While the timing is uncertain, acquiring shares of a reliable blue-chip stock like Target while it’s down and expectations are low can be a smart move. A positive catalyst can emerge unexpectedly, driving shares higher. One recent example in the consumer space that immediately springs to mind is Starbucks (SBUX). Sentiment towards the once-hot stock was poor, but shares surged roughly 25% in one day when the company announced it was hiring Chipotle (CMG) CEO Brian Niccol as its new CEO. 

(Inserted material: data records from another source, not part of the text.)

B 0 30.719 7.648
B 0 6.675 7.736
B 0 0.568 7.822
Fe 1.433 2.014 7.816
B 1.433 10.946 7.784
Fe 0 34.535 7.849
B 1.433 7.611 7.858
B 0 13.584 7.854
B 0 32.316 7.898
B 0 22.716 7.957
B 1.433 29.689 7.971
B 0 5.082 8.17
B 0 24.319 8.21
Fe 0 26.522 8.219
B 1.433 14.48 8.337
B 1.433 21.712 8.293
B 1.433 9.316 8.381
B 1.433 4.063 8.51
B 1.433 33.143 8.551
B 1.433 28.067 8.695
B 1.433 25.152 8.838
B 1.433 16.061 9.006
B 1.433 20.014 9.019
B 0 18.972 9.082
Fe 0 8.072 9.273
Fe 0 10.59 9.327
Fe 1.433 12.688 9.294
B 0 17.127 9.257
Fe 1.433 31.286 9.265
B 0 1.509 9.422
B 1.433 34.578 9.383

This isn’t to say that Target CEO Brian Cornell will be replaced or that an all-star CEO is waiting in the wings, but it illustrates that these types of beaten-down blue-chip names can be spring-loaded for upside once good news comes around again. 

Is TGT Stock a Buy?

Turning to Wall Street, TGT earns a Moderate Buy consensus rating based on 17 Buys, 10 Holds, and zero Sell ratings assigned in the past three months. The average TGT stock price target of $182.52 implies 50.1% upside potential from current levels.

See more TGT analyst ratings

Looking Ahead 

It was a rough day for Target and its shareholders. But the selloff creates the opportunity for new investors to buy shares of this blue-chip stock at a significant discount. The company certainly has its challenges to sort out, but there is still a lot to like about it. I’m bullish on Target based on its above-average yield, its long-term track record as an outstanding dividend growth stock, and its inexpensive valuation, which reflects the lowered expectations of the market.

While there may not be immediate catalysts to drive a sharp rebound, history shows that high-profile blue-chip stocks can rally significantly on even a bit of good news.